The first time Cole Pearce came to Lynnfield school in Hartlepool, the children didn’t know who he was or what he wanted. Pearce was carrying a bag crammed with plastic stumps and bats, and when the kids saw it one asked if Pearce was going to teach them tennis.
Lynnfield is close by Victoria Park, home of the town’s football team, and if the kids there played anything at all then that was the sport. Pearce is a wicketkeeper himself, and a good one. He played for Durham’s second XI, came through their academy with Ben Stokes. But he didn’t mention it. There was no point. Most of the children didn’t even recognise a cricket bat, let alone know who used them.
Pearce works for the Lord’s Taverners Wicketz programme, which is designed to bring the game to young children in deprived urban areas. There are 16 Wicketz projects running around the country. Hartlepool is Pearce’s beat. He has all the trappings of a coach, the tracksuit, kit, and plastic cones, but watching him work on a Tuesday afternoon he seems more like a big brother than another teacher. He treats them with affectionate exasperation, and has a jocular, joshing authority. Which works, because Wicketz is not about teaching kids to keep their elbows high when they play a cover drive.
The Taverners have been running Wicketz in London since 2012. Hartlepool was one of the first places it moved to when they decided to expand beyond the capital. The statistics show six of Hartlepool’s 11 wards are among the most deprived areas in the country, in the bottom 10%, and that almost a third of the children in the town live in poverty. Those problems date back to the 1960s but Hartlepool has new difficulties, too. Its makeup is predominantly white but the number of nationalities living there has doubled in recent years, and there are now 46 altogether.

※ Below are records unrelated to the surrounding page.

First-principles data

1. ZnGaInO$_{4}$ in P2/m, Ga-N pair (Ga$_{Zn}$–N$_{O}$), Ga and Zn ordered in rows, charge 0, on the O site with 2 Ga at 1.89 to 1.90 Å and 2 Zn at 1.99 to 2.34 Å, atom: O with 1 Ga at 2.00 Å and 3 In at 2.17 to 2.19 Å, 2.0 Å from the defect: HSE06 ΔSCF on r²SCAN geometries (remark: such values missed their lab check) O 1s BE shift referenced to the same crystallographic site in the pristine host 0.07 eV, O 1s BE shift referenced to the mean over O sites in the pristine host -0.17 eV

| Formula | Space group | Theory | c-axis CTE at 300 K (r2SCAN) [ppm/°C] |
|---|---|---|---|
| GeSi2 | R-3m | r2SCAN, quasi-harmonic to first order | 4.1 |
| Mg2B2O5 | P-1 | r2SCAN, quasi-harmonic to first order | 8.6 |
| BeZn<sub>3</sub>Si<sub>2</sub>O<sub>8</sub> | #146 | r2SCAN, quasi-harmonic to first order | 3.5 |
| vaterite-type TbBO<sub>3</sub> | #15 | r2SCAN, quasi-harmonic to first order | 3.7 |
| SrCaZr2O6 | Pmc21 | r2SCAN, quasi-harmonic to first order | 1.7 |
| SmOF | R-3m | r2SCAN, quasi-harmonic to first order | 14.1 |
| TbB<sub>3</sub>O<sub>6</sub> | #72 | r2SCAN, quasi-harmonic to first order | 2.3 |
| ErGaO3 | P63cm | r2SCAN, quasi-harmonic to first order | -0.1 |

In 2015, when Wicketz launched in Hartlepool, the council published a special report on hate crime in the region. It showed that reported incidents had risen by 33% in the previous year and that just under 90% of those crimes were to do with religion, race, or faith. At the same time, a council survey found that fewer residents believed that “people from different ethnic backgrounds get along together” and that “fewer people felt part of their community”. Hate crime has continued to rise, especially in the central wards that surround Lynnfield school.
The Wicketz classes are free and open to everyone between eight and 16. When Pearce started them he had to run separate sessions for the kids from south Asian backgrounds and everyone else. But over time he brought the two groups together.

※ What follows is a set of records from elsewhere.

Simulation summary

* AgNb₄O₉(AsO₄) (Cmcm): r2SCAN meta-GGA CBM effective mass 1.10 m_0
* RbTl₂In₃Br₆ (C2/m): r2SCAN+rVV10 shifted to the HSE06 gap theoretical absorption onset relative to the band gap 0.03 eV, threshold energy for direct absorption of 10 per micrometer 3.23 eV, 589 nm absorption coefficient due to k-conserving transitions 0.00 per μm, limiting efficiency of a 0.5-micrometre-thick solar cell based on the direct absorption spectrum 11.0 %
* Hf₂BSe (R3̄m): r2SCAN meta-GGA real dielectric function ε_1(633 nm) 7.9, imaginary part of the relative permittivity at 633 nm 10
* Sc₄SeS₃ (Cmmm): r2SCAN meta-GGA visible light transmission (VLT) through a 10 nm film 66 %, width of the energy range where the principal components of Re ε differ in sign 0.00 eV, average interband dielectric loss factor ε″ over the 800–2500 nm band 27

Computed values

[SevenNet-l3i5 (machine-learned potential)] ordered MgSn0.5Ge0.5S3 (#146): lowest optical phonon at the zone centre (negative if imaginary) = 79.22 cm⁻¹
[DFT (LDA)] tantalum disulfide (TaS2) (#166): lowest optical phonon at the zone centre (negative if imaginary) = 229.3 cm⁻¹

r2SCAN predicts that a neutral nitrogen-site vacancy (V_N) in Ac3N2 in No. 166 (μ_N at the N-rich limit) has a defect formation energy of 2.9 eV.
r2SCAN predicts that the (211) Sc4CoRu3 surface in No. 139 has a work function of 3.5 eV.
r2SCAN predicts that Fe15Pt40Bi in No. 1 has a density of 17.63 g/cm³, an energy above competing phases of 95 meV/atom, a cohesive energy of 5.56 eV/atom and a states at Fermi level of 0.63 per eV per atom.
the study of a defect in HSE06 (with r2SCAN's lattice and size correction) gives chromium incorporated on the magnesium sublattice (Cr_Mg) in MgZnSeS in No. 156 a defect's donor level by HSE06, below the conduction-band bottom of 2.59 eV, a defect's acceptor level by HSE06, above the valence-band top of 2.46 eV and a defect's deepest level by HSE06, from the nearer band edge of 0.61 eV.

“It took a few weeks,” he says. “The kids wanted to stay in their own groups, they’d say: ‘Why do we have to mix?’ and: ‘We don’t want to.’ I kept telling them we were trying to build a team.” They had a few drop out, but not as many as they had join in when the sessions were finally integrated.
There was tension. In those early mixed classes, Pearce had to walk some of the children home afterwards because the rows between the two groups were so bad. He does a lot of pastoral work like this. At Wicketz they often fit in classes around cricket. They try to target them to the needs of the regions they are working in. Early on, Pearce found that some of his kids were binge drinking, after a 14-year-old boy told him that he’d had to have his stomach pumped, so they have been doing work on alcohol awareness.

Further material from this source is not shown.